BY MARK CUMMINGS Editor-at-Large, Western Bureau email@example.com
MONTEGO BAY, St James - DALE Delapenha, the managing director of Delapenha's Funeral Home, threw open the gates of his state-of-the-art cemetery on Sunday with the burial of Dr Basil Reid, the longest- serving president of the Adventist Church in West Jamaica.
"I am overwhelmed by the support and encouragement of the Montego Bay community. Now we can finally open our own cemetery to offer the service that the people deserve," Delapenha told the Observer West, following the first burial at the cemetery.
Located in Moore Park, St James, the facility aptly named Hillview Memorial Park, which is being developed at a cost of $100 million on 45 acres of land will boast several features that will make it "a cut above the rest" when it becomes fully operational", Delapenha told the Observer West.
The burial ground which is "nicely taking shape" is being developed in several phases, Delapenha said. It will feature a cremation centre, where families can become involved in the cremation process, as well as to buy cremation merchandise, such as jewellery, urns and vaults.
Persons wanting to buy flowers will be able to do so also, at a shop located at the facility.

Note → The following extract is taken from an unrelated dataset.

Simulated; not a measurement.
{"film": "amorphous In–Ga–Zn oxide (In:Ga:Zn = 2:1:3)", "defect": "one H in an oxygen vacancy", "series": "Single H atoms in oxygen vacancies in amorphous In–Ga–Zn oxide (In:Ga:Zn = 2:1:3), from site to site", "method": "Plane-wave PAW DFT in our DFT code, at the one k-point (¼, ¼, ¼) and at the film's own fixed lattice. r²SCAN found the structures, with the middle of a smooth cutoff at 330 eV in the searches and then at 540 eV. HSE06, DD-PBE0 and HISS are single points at those structures, at 510 eV. DD-PBE0 has 1/ε∞ = 0.26 of exact exchange, by the film's calculated ε∞, and HISS is a double range-separated hybrid. An even number of electrons was relaxed without spin, and then tested for a lower magnetic state in r²SCAN, but in the hybrids only at saddles with a narrow gap. \"HSE06, relaxed\" is no single point, but has each structure converged again in HSE06. At each charge DFT relaxed starting structures about the site, and for a full shell that stayed there a learned potential proposed more. The lowest form at the site was taken, which needn't be the lowest in the cell. Where hops were searched, it then settled, step by step, into any lower minimum that it reaches, with its electrons kept, over less than 0.2 eV or before any hop, and values are for the settled form unless they say otherwise. Only forms with the H on metal were searched, and a hydroxyl beside trapped electrons may lie lower. Further electrons count as the defect's if a metal within 4.2 Å of the H has a good share of them, so their trap may be a new bond beside it. Some starts at −1 moved metals or an O by 1 to 3 Å to make room for one, and how fast such a form arises is unknown. A hop moves an O or H by over 1.5 Å to another site, or changes what an H is bonded to. It keeps any trapped electrons all the way, and in r²SCAN has a barrier back of at least 0.15 eV. Its barrier is r²SCAN's highest saddle over the start, with no zero-point energy or correction for images. Where it has several, another may be higher in a hybrid or with its zero-point energy, and so slower. Its end may fall further. A single hop may be undone, so these aren't the activation energies of diffusion. Climbing-image nudged elastic bands (NEBs) ran towards the likeliest neighbouring minima. A saddle was sought at each hump, and any that converged was relaxed down both sides, until saddles, or NEBs with no hump, joined the two ends. The lowest hops found are given, with each sort of end in turn. Rates are from harmonic transition-state theory with quantum modes, times Skodje and Truhlar's tunnelling factor for a parabolic barrier. A prefactor is the rate over exp(−barrier/kT), so it includes the zero-point energy, which the barrier leaves out. Every method's rate has r²SCAN's prefactor, in which any other mode within 15 cm⁻¹ of zero counts as 15. The modes are the whole cell's, at the lower cutoff. Structures and charges are r²SCAN's. In, Ga and Zn count as bonded to O within 2.65, 2.35 and 2.5 Å, and to H within 2.45, 2.2 and 2.25. A bond to O is broken or made if it passes that by 0.15 Å on both sides. Coordinates are in Å from the O, the vacant site, the H or the middle of two H.", "film's_making": "The film is modelled by 7 cubic, periodic and stoichiometric cells of 162 atoms, with no surface and no hydrogen of their own. A learned potential cooled each from a melt, at 10 K/ps from 1,900 to 700 K, at no pressure. 3 more of this film's cells were dropped for beginning to crystallise. r²SCAN relaxed the cells to zero pressure, though a cube keeps a shear stress of about 1 GPa, and aged them: it put a vacancy (neutral, and +2) or a proton at each O, or a hydride beside each metal atom, relaxed, undid that and relaxed again, and kept any form that was over 0.04 eV lower with no O–O or metal–metal bond. A wider search can still find lower ones. A sputtered or ALD film isn't made so, and its structure may differ.", "known_errors": "At 34 sites r²SCAN's search was repeated with twice the effort and another seed. Of their 50 lowest barriers, 37 stayed within 0.05 eV. The rest moved by a median of 24%, and three several-fold, mostly as the defect began in another form. At the full cutoff and with opposite finite differences, 12 hops' r²SCAN prefactors moved by 0.08 of a decade (root mean square; 20%), but the harmonic approximation itself wasn't tested. Converged again in cells eight times as large, in r²SCAN at the lower cutoff, 61 barriers moved by 0.10 eV (root mean square; 12% of their mean), and most where the defect rearranges the film widely. Nine more had saddles whose filled level lay over r²SCAN's conduction edge or within 0.3 eV of it, and at least four of those ionised. Even with their electrons kept at the defect, the nine fell by 25% on average (17% in HSE06 at those structures), and two by over 75%. At the same structures, 31 r²SCAN barriers differed in VASP by 0.05 eV (root mean square; 6%). Against the RPA at the same structures, 36 barriers of defects with H were on average 12% lower in r²SCAN, and 7 to 8% in HSE06 and DD-PBE0, while HISS's scattered by 12%. For 24 of bare vacancies, the root mean square difference was 5% in HSE06 and DD-PBE0, 10% in r²SCAN and 14% in HISS.", "lab_check": "We found no measured barrier or rate that is known to be this defect's, so these values are unchecked. Models of films' anneals and transistors' drift that were built on like calculations have missed their tests against measurements.", "cell": {"atoms": "In24 Ga12 Zn36 O90", "side_Å": 12.63, "film's_density_g/cm³": 6.06}, "site": "cell 4, site 84 (InGaZn2), an O that was chosen at random, apart from its cell's others", "charges": [{"charge": "+1", "start": {"vacant_O_site_in_the_perfect_film": {"its_metals_(and_how_many_O_each_has)": "Zn at 1.94 Å (5 O), Zn at 1.95 Å (5 O), Ga at 1.99 Å (5 O), In at 2.17 Å (6 O)", "Bader_charge_e": -1.3, "electron's_potential_energy_over_the_mean_at_O_eV": 0.26}, "hydrogen_is": "H on metal", "hydrogen": [{"nearest_O_Å": 2.719, "its_metals": "Zn at 1.74 Å (5 O), Zn at 1.76 Å (4 O), In at 2.27 Å (5 O)", "Bader_charge_e": -0.49}]}, "search": "36 relaxations at neighbouring places, 24 NEBs and 32 saddles", "ionising": "It can give electrons to the conduction band, as it becomes a hydroxyl. In r²SCAN the lowest such way found has its top 1.50 eV over the start. That is only an upper bound, and has no rate, since the band lies well over its true edge at this k-point. That way is lower than any hop that was found at this charge, so in r²SCAN it would probably ionise first.", "hops": [{"hop": "from H on metal to a hydroxyl", "saddles_on_the_way": 1, "H_moves_Å": [2.0], "film's_change": {"furthest_move": "Zn by 0.91 Å", "move_over_0.5_Å": "2 Zn", "bonds_broken": "5 Zn–O", "bonds_made": "1 Zn–O"}, "saddle": {"its_unstable_mode_moves_most": "H", "hydrogen": [{"nearest_O_Å": 1.36, "next_O_Å": 2.66, "between_those_O_Å": 2.73, "nearest_O's_metals": "Ga at 1.88 Å (4 O), Zn at 2.11 Å (5 O), Zn at 2.12 Å (4 O), Zn at 2.40 Å (4 O)", "its_metals": "Zn at 1.82 Å (4 O), Zn at 1.97 Å (2 O)", "Bader_charge_e": 0.03}], "atoms_within_3.5_Å_of_the_moving_H_xyz": "H 0.00 0.00 0.00; O -0.38 -0.71 1.09; Zn -0.42 1.65 0.65; Zn 1.24 1.04 -1.13; Ga 1.21 -0.55 2.08; In -0.82 -0.89 -2.23; O 1.28 1.29 1.94; Zn -0.50 -2.64 0.23; O -2.00 -1.84 -0.79; Zn -2.79 -0.54 0.35; O 0.54 -2.44 -1.44; O -2.42 1.44 0.62; Zn 2.23 -1.92 -0.61; O 2.78 -0.17 -1.37; O 2.47 -1.57 1.28; Zn -1.47 -0.75 2.90; O -2.25 0.66 -2.48", "imaginary_wavenumber_cm⁻¹": 1362}, "end": {"hydrogen_is": "a hydroxyl", "hydrogen": [{"nearest_O_Å": 0.981, "next_O_Å": 2.54, "between_those_O_Å": 2.75, "nearest_O's_metals": "Ga at 1.89 Å (4 O), Zn at 2.05 Å (5 O), Zn at 2.15 Å (5 O)", "Bader_charge_e": 0.5}], "trapped_electrons": {"of_the_highest_filled_level": "Zn with 2 O has 16% (and gains 0.58 e), Zn with 2 O has 14% (and gains 0.60 e)", "closest_of_those_metals": "Zn–Zn at 2.38 Å, against 3.26 in the perfect film"}}, "end_over_the_start_eV": {"r²SCAN": 0.95, "HSE06": 0.92, "DD-PBE0": 0.93, "HISS": 0.98, "HSE06, relaxed": 0.92}, "barrier_eV": {"r²SCAN": 1.56, "HSE06": 1.67, "DD-PBE0": 1.69, "HISS": 1.87, "HSE06, relaxed": 1.67}, "barrier's_range_across_methods": {"eV": 0.31, "percent_of_their_mean": 18}, "zero-point_change_eV": -0.04, "rates": {"100 °C": {"prefactor_THz": 110.0, "log10_of_the_rate_per_second": {"r²SCAN": -7.0, "HSE06": -8.4, "DD-PBE0": -8.7, "HISS": -11.2, "HSE06, relaxed": -8.4}, "range_in_decades": 4.2, "H's_rate_over_D's": 4.3}, "250 °C": {"prefactor_THz": 36.0, "log10_of_the_rate_per_second": {"r²SCAN": -1.5, "HSE06": -2.5, "DD-PBE0": -2.7, "HISS": -4.4, "HSE06, relaxed": -2.5}, "range_in_decades": 3.0, "H's_rate_over_D's": 2.2}, "400 °C": {"prefactor_THz": 25.0, "log10_of_the_rate_per_second": {"r²SCAN": 1.7, "HSE06": 0.9, "DD-PBE0": 0.8, "HISS": -0.6, "HSE06, relaxed": 0.9}, "range_in_decades": 2.3, "H's_rate_over_D's": 1.8}}}, {"hop": "from H on metal to a hydroxyl", "saddles_on_the_way": 1, "H_moves_Å": [2.42], "film's_change": {"furthest_move": "Zn by 0.86 Å", "move_over_0.5_Å": "2 Zn and 1 O", "bonds_broken": "6 Zn–O", "bonds_made": "1 Zn–O"}, "saddle": {"its_unstable_mode_moves_most": "H", "hydrogen": [{"nearest_O_Å": 1.523, "its_metals": "Zn at 1.62 Å (2 O), Zn at 1.82 Å (3 O)", "Bader_charge_e": -0.06}], "atoms_within_3.5_Å_of_the_moving_H_xyz": "H 0.00 0.00 0.00; O -0.23 1.32 0.72; Zn -0.58 -1.31 0.75; Zn 1.22 -0.90 -1.01; Zn 0.88 2.07 -0.69; O -0.01 0.83 -2.30; O 2.31 0.65 -0.60; Ga -1.68 0.12 -2.17; O -2.50 -0.99 0.98; O 1.38 -1.04 2.36; Zn 0.19 1.54 2.58; Zn 2.80 -0.13 1.18; In -2.36 1.90 0.58; O -3.11 0.85 -1.18; O -0.40 -3.03 1.57", "imaginary_wavenumber_cm⁻¹": 991}, "end": {"hydrogen_is": "a hydroxyl", "hydrogen": [{"nearest_O_Å": 0.974, "next_O_Å": 2.46, "between_those_O_Å": 2.84, "nearest_O's_metals": "Zn at 1.96 Å (4 O), Zn at 1.98 Å (5 O), In at 2.40 Å (6 O)", "Bader_charge_e": 0.53}], "trapped_electrons": {"of_the_highest_filled_level": "Zn with 2 O has 16% (and gains 0.69 e), Zn with 2 O has 15% (and gains 0.52 e)", "closest_of_those_metals": "Zn–Zn at 2.40 Å, against 3.26 in the perfect film"}}, "end_over_the_start_eV": {"r²SCAN": 0.62, "HSE06": 0.56, "DD-PBE0": 0.57, "HISS": 0.62, "HSE06, relaxed": 0.56}, "barrier_eV": {"r²SCAN": 1.68, "HSE06": 1.76, "DD-PBE0": 1.78, "HISS": 1.88, "HSE06, relaxed": 1.76}, "barrier's_range_across_methods": {"eV": 0.2, "percent_of_their_mean": 11}, "zero-point_change_eV": 0.0, "rates": {"100 °C": {"prefactor_THz": 34.0, "log10_of_the_rate_per_second": {"r²SCAN": -9.1, "HSE06": -10.2, "DD-PBE0": -10.5, "HISS": -11.8, "HSE06, relaxed": -10.2}, "range_in_decades": 2.7, "H's_rate_over_D's": 2.1}, "250 °C": {"prefactor_THz": 25.0, "log10_of_the_rate_per_second": {"r²SCAN": -2.8, "HSE06": -3.5, "DD-PBE0": -3.7, "HISS": -4.7, "HSE06, relaxed": -3.5}, "range_in_decades": 1.9, "H's_rate_over_D's": 1.7}, "400 °C": {"prefactor_THz": 23.0, "log10_of_the_rate_per_second": {"r²SCAN": 0.8, "HSE06": 0.2, "DD-PBE0": 0.1, "HISS": -0.7, "HSE06, relaxed": 0.2}, "range_in_decades": 1.5, "H's_rate_over_D's": 1.5}}}, {"hop": "H moves among the metals", "saddles_on_the_way": 1, "H_moves_Å": [4.05], "film's_change": {"furthest_move": "Zn by 0.81 Å", "move_over_0.5_Å": "1 Zn", "bonds_broken": "2 Zn–O"}, "saddle": {"its_unstable_mode_moves_most": "H", "hydrogen": [{"nearest_O_Å": 2.381, "its_metals": "Zn at 1.60 Å (3 O)", "Bader_charge_e": -0.38}], "atoms_within_3.5_Å_of_the_moving_H_xyz": "H 0.00 0.00 0.00; Zn 1.08 0.32 1.13; O -0.32 1.95 1.33; Ga -1.78 0.84 1.34; O 0.64 -2.28 0.27; Ga -0.10 2.44 -0.47; O -2.16 -0.96 1.41; O 2.77 0.09 0.10; O -2.55 1.13 -0.33; O -0.67 1.75 -2.12; O -1.62 -1.42 -1.99; Zn -0.34 -2.78 -1.29; Zn 2.47 -1.81 0.71; Zn 2.62 -0.05 -1.79; In -0.89 -2.63 1.60; In -3.21 -0.82 -0.52; In -0.57 0.04 -3.37; O 1.62 3.01 -0.53", "imaginary_wavenumber_cm⁻¹": 229}, "end": {"hydrogen_is": "H on metal", "hydrogen": [{"nearest_O_Å": 2.419, "its_metals": "Ga at 1.67 Å (4 O), Zn at 2.05 Å (4 O), Zn at 2.15 Å (4 O)", "Bader_charge_e": -0.47}]}, "end_over_the_start_eV": {"r²SCAN": 1.42, "HSE06": 1.49, "DD-PBE0": 1.51, "HISS": 1.69, "HSE06, relaxed": 1.49}, "barrier_eV": {"r²SCAN": 2.31, "HSE06": 2.39, "DD-PBE0": 2.4, "HISS": 2.51, "HSE06, relaxed": 2.39}, "barrier's_range_across_methods": {"eV": 0.19, "percent_of_their_mean": 8}, "zero-point_change_eV": 0.0, "rates": {"100 °C": {"prefactor_THz": 6.0, "log10_of_the_rate_per_second": {"r²SCAN": -18.5, "HSE06": -19.5, "DD-PBE0": -19.6, "HISS": -21.1, "HSE06, relaxed": -19.4}, "range_in_decades": 2.6, "H's_rate_over_D's": 1.2}, "250 °C": {"prefactor_THz": 6.4, "log10_of_the_rate_per_second": {"r²SCAN": -9.5, "HSE06": -10.2, "DD-PBE0": -10.3, "HISS": -11.3, "HSE06, relaxed": -10.2}, "range_in_decades": 1.9, "H's_rate_over_D's": 1.2}, "400 °C": {"prefactor_THz": 6.7, "log10_of_the_rate_per_second": {"r²SCAN": -4.5, "HSE06": -5.1, "DD-PBE0": -5.1, "HISS": -5.9, "HSE06, relaxed": -5.0}, "range_in_decades": 1.5, "H's_rate_over_D's": 1.1}}}]}], "note_on_the_runs": "A run of rough relaxations has up to four, with the time of all and the steps of the longest.", "run_times": ["rough r²SCAN relaxations of a search, in our DFT code, 9 runs (162 atoms): 460 to 1,340 s each on 4 vCPUs (AMD EPYC, Intel Xeon).", "rough r²SCAN bands, with their saddles and descents, in our DFT code, 20 runs (162 atoms): 77 to 2,458 s each on 8 vCPUs (AMD EPYC, Intel Xeon).", "rough r²SCAN bands, with their saddles and descents, in our DFT code, 4 runs (162 atoms): 1,108 to 3,654 s each on 4 vCPUs (AMD EPYC, Intel Xeon).", "r²SCAN saddle search and single point, in our DFT code, 4 runs (162 atoms): 176 to 239 s each on 8 vCPUs (AMD EPYC).", "single points in HSE06, DD-PBE0, HISS, with the search for lower states, in our DFT code, 6 runs (162 atoms): 559 to 2,377 s each on 16 vCPUs (AMD EPYC, Intel Xeon).", "HSE06 saddle search and single point, in our DFT code, 3 runs (162 atoms): 700 to 1,642 s each on 16 vCPUs (AMD EPYC, Intel Xeon).", "r²SCAN relaxation and single point, in our DFT code, 3 runs (162 atoms): 142 to 237 s each on 8 vCPUs (AMD EPYC, Intel Xeon).", "HSE06 relaxation and single point, in our DFT code, 2 runs (162 atoms): 353 to 749 s each on 16 vCPUs (AMD EPYC, Intel Xeon).", "the whole cell's rough r²SCAN force constants, by finite differences, in our DFT code, 4 runs (162 atoms): 12,812 to 23,020 s each on 4 vCPUs (AMD EPYC, Intel Xeon).", "HSE06 relaxation and single point, in our DFT code (162 atoms): 44 s on one H100."]}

According to Delapenha, the cemetery will also have an outdoor Chapel with a seating capacity of 200, specially designed to allow for short walking distances to each burial plot.
There will also be a green space area consisting of five acres of land, outfitted with a water park and benches, that, he said, will offer families some tranquility when they come back to visit love ones who have been buried on the property.
Yesterday, he told the Observer West that Phase One of the project is 90 per cent complete, while work on other phases of the development should begin soon.
Delapenha had long argued that the creation of a first-class cemetery is necessary for the survival of his funeral business.
Seven years ago, the prominent Montego Bay businessman embarked on the development of 17 acres of picturesque land in Burnt Ground, Hanover, on what was later known as the Royale Rest.
But, the project was later abandoned due to the unwillingness of area residents to have burials there.
Delapenha told the Observer West yesterday that he is very encouraged by the number of requests for burials at Hillview Memorial Park.
"We are very happy with the response of the public; it's really encouraging," he said.
Since the start of the week, there has been four burials at the facility and several more are planned for the coming weeks," he pointed out.
The official opening of the facility is scheduled for November, he said.